When to use Hadoop in modern data stacks - Time & Space Complexity
We want to understand how the time it takes to run Hadoop jobs grows as data size increases.
This helps us know when Hadoop is a good choice in modern data setups.
Analyze the time complexity of a simple Hadoop MapReduce job that counts words.
// Mapper function
map(key, value) {
for each word in value {
emit(word, 1);
}
}
// Reducer function
reduce(word, counts) {
sum = 0;
for each count in counts {
sum += count;
}
emit(word, sum);
}
This job reads text data, counts how many times each word appears, and outputs totals.
Look at the loops that repeat work:
- Primary operation: The mapper loops over every word in the input data.
- How many times: Once for each word in the entire dataset.
- Secondary operation: The reducer loops over counts for each unique word.
- How many times: Once for each occurrence of that word.
As the input data grows, the number of words grows roughly in proportion.

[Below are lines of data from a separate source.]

DFT results

Task: estimate the LDA+U result for InMnO3 (P63/mmc) (spins ferromagnetic).
Answer: density of states within about 0.2 eV of the Fermi energy 0.076 states/eV per atom, spin polarization near the Fermi level 99.99 % and maximum atom-resolved spin moment 3.821 μB
In experiments on InMnO3 (P63cm), the ordered moment is 3.25 μB (for Mn, at 1.5 K, by neutron diffraction, on a powder).

Task: estimate the r2SCAN result for silver (Im3̄m).
Answer: density of states within about 0.2 eV of the Fermi energy 0.271 states/eV per atom, mean magnitude of the group velocity on the Fermi surface 14.41 10⁵ m/s, c11 95.31 GPa, c12 104.8 GPa and c44 56.86 GPa

Q: What does PBE give for Fe5Pt3Ni2 (P4/mmm) (at 10 GPa)?
A: The density of states within about 0.2 eV of the Fermi energy is 0.663 states/eV per atom, the spin polarization near the Fermi level is -37.92 % and the maximum atom-resolved spin moment is 2.682 μB.

Q: What does PBEsol give for ordered Li₃Cd₀.₅Zn₀.₅ (R3̄m) (-3.6% biaxial strain parallel to (0001))?
A: The density of states within about 0.2 eV of the Fermi energy is 0.411 states/eV per atom, the strain energy is 8.736 meV/atom and the mean in-plane stress σ∥ (positive = tensile) is -2.284 GPa.

Task: estimate the revPBE result for δ-tantalum nitride (Fm3̄m) (remark: doubtful).
Answer: density of states within about 0.2 eV of the Fermi energy 0.376 states/eV per atom

Q: What does PBEsol give for VN (P63/mmc) (-0.5% biaxial strain in the (0001) plane)?
A: The density of states within about 0.2 eV of the Fermi energy is 0.369 states/eV per atom, the mean magnitude of the group velocity on the Fermi surface is 2.808 10⁵ m/s, the strain energy is 1.007 meV/atom and the mean in-plane stress σ∥ (positive = tensile) is -3.880 GPa.

Q: What does PBEsol give for SnGe (P63mc)?
A: The density of states within about 0.2 eV of the Fermi energy is 0.040 states/eV per atom and the relative total energy (P3m1 phase taken as zero) is -37.46 meV/atom.

Task: estimate the RPBE result for C11b CuHf₂ (ε_[001] = +2.4%, uniaxial).
Answer: density of states within about 0.2 eV of the Fermi energy 0.488 states/eV per atom and mean magnitude of the group velocity on the Fermi surface 4.117 10⁵ m/s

DFT results

Formula  Symmetry  Method  Remark  Energy of formation [eV per atom]
PdPtGeSi  P2_1/m  LDA  doubtful: it includes the strain energy of another functional's geometry  -0.57
Sn2Ni3Ag3  Pmm2  PBE  -  0.06
AlGa2P3  R3  PET-OMat-S (machine-learned potential)  -  -0.48
Sr2HfSnO6  Fm-3m  PBE  -  -2.80
SbNbSe2Te2  P-6m2  PET-OMAD-S (machine-learned potential)  doubtful: it includes the strain energy of another functional's geometry  -0.35
Ti2MoSe6  C2/m  rVV10  -  -0.83
SbNbAs2F2  P-6m2  PET-MAD-S 1.6 (machine-learned potential)  doubtful: it includes the strain energy of another functional's geometry  -0.77
ScBaSiH  P-6m2  MS2  doubtful: it includes the strain energy of another functional's geometry  -0.48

DFT results

With r²SCAN+rVV10, we obtain for Mg₇InBi₆ (R3) a calculated band gap of 0.00 eV.
Calculations on FrLiZnS₂ (I4̄m2) with DFT (r2SCAN) yield a calculated band gap of 2.91 eV.
With r²SCAN+rVV10, we obtain for C₁₈H₁₆N₂O₂ (Pnc2) a calculated band gap of 3.68 eV.
Calculations on super-tetragonal BiFeO₃ with GW (G0W0@r²SCAN) yield a calculated band gap of 2.44 eV.
With hybrid DFT (HSE06), we obtain for Li₃CeSc₂Te₆ (C2/m) a calculated band gap of 1.47 eV.
Calculations on CrHfSnO6 (P-31c) with hybrid DFT (HSE06) yield a calculated band gap of 2.00 eV.
With hybrid DFT (HSE06), we obtain for CsZnInAs₂ (C2/m) a calculated band gap of 1.15 eV.
Calculations on Y₂Ir₂Sn (C2/c) with DFT (r2SCAN) yield a calculated band gap of 0.00 eV.
With hybrid DFT (HSE06), we obtain for SrZr(PO₄)₂ (C2/m) a calculated band gap of 5.91 eV.
Calculations on Sn₂P₂S₆ (R3̄) with GW (G0W0@r²SCAN) yield a calculated band gap of 2.39 eV.
Calculations on LaCuTe₂ (P2₁/c) with hybrid DFT (HSE06) yield a calculated band gap of 1.21 eV.
Calculations on CeCr₃(BO₃)₄ (R32) with hybrid DFT (HSE06) yield a calculated band gap of 3.54 eV.
With DFT (r2SCAN), we obtain for Y₃Pt₂Sn₃ (Cmcm) a calculated band gap of 0.00 eV.
Calculations on V₃O₄F₂ (C2/m) with hybrid DFT (HSE06) yield a calculated band gap of 1.86 eV.
Calculations on BiGa₂AlS₆ (C2/c) with hybrid DFT (HSE06) yield a calculated band gap of 2.36 eV.
With hybrid DFT (HSE06), we obtain for RePCl₉ (P1̄) a calculated band gap of 2.77 eV.
With hybrid DFT (HSE06), we obtain for MgSiF₆ (P3̄1c) a calculated band gap of 10.33 eV.
Calculations on Sr₂CeMnO₆ (P2₁/c) with hybrid DFT (HSE06) yield a calculated band gap of 3.77 eV.
With r²SCAN+rVV10, we obtain for Cm₂Br₃ (C2/m) a calculated band gap of 0.78 eV.
Calculations on CuScTe₂ (P2/m) with hybrid DFT (HSE06) yield a calculated band gap of 0.44 eV.
Calculations on CsHg₃Br₇ (C2/m) with hybrid DFT (HSE06) yield a calculated band gap of 2.74 eV.
With hybrid DFT (HSE06), we obtain for Ba₂NdNbO₆ (Fm3̄m) (remark: 4f levels left out) a calculated band gap of 4.45 eV. Measurements on Ba2NdNbO6 (C2/m) find a band gap of 3.9 eV (nanostructure, UV-visible absorption).
With r²SCAN+rVV10, we obtain for CsInGa₂Cl₈ (P3̄) a calculated band gap of 3.84 eV.
Calculations on Na₃NdTb₂Se₆ (C2/m) with r²SCAN+rVV10 (remark: 4f levels left out) yield a calculated band gap of 2.12 eV.
With DFT (r2SCAN), we obtain for CrPd₉Ga₂ (P4/mmm) a calculated band gap of 0.00 eV.
Calculations on C₁₂H₁₁N₃O₃ (P1̄) with hybrid DFT (HSE06) yield a calculated band gap of 3.50 eV.
Calculations on Fe₂(HPO₃)F₂ (Pnma) with r²SCAN+U yield a calculated band gap of 3.38 eV.
With hybrid DFT (HSE06), we obtain for FrInO (Cmce) a calculated band gap of 0.00 eV.
With DFT (r2SCAN), we obtain for Y₁₁Mg₉Pd₄ (Cmmm) a calculated band gap of 0.00 eV.
With DFT (r2SCAN), we obtain for alpha-Cu₇PSe₆ a calculated band gap of 0.23 eV.
Calculations on LaCoGa (C2/m) with DFT (r2SCAN) yield a calculated band gap of 0.00 eV.
Calculations on C₃H₆N₁₄O₂ (P1̄) with hybrid DFT (HSE06) yield a calculated band gap of 4.59 eV.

| Input Size (n words) | Approx. Operations |
|---|---|
| 10 | About 10 map operations + reduce sums |
| 100 | About 100 map operations + reduce sums |
| 1000 | About 1000 map operations + reduce sums |
Pattern observation: The work grows roughly in direct proportion to the number of words.
Time Complexity: O(n)
This means the time to run the job grows linearly with the size of the input data.
[X] Wrong: "Hadoop always runs fast regardless of data size because it is distributed."
[OK] Correct: Hadoop splits work across machines, but total work still grows with data size, so bigger data means longer total processing time.
Understanding how Hadoop scales helps you explain when to choose it for big data tasks versus faster tools for smaller data.
"What if we changed the job to run only on a sample of the data? How would the time complexity change?"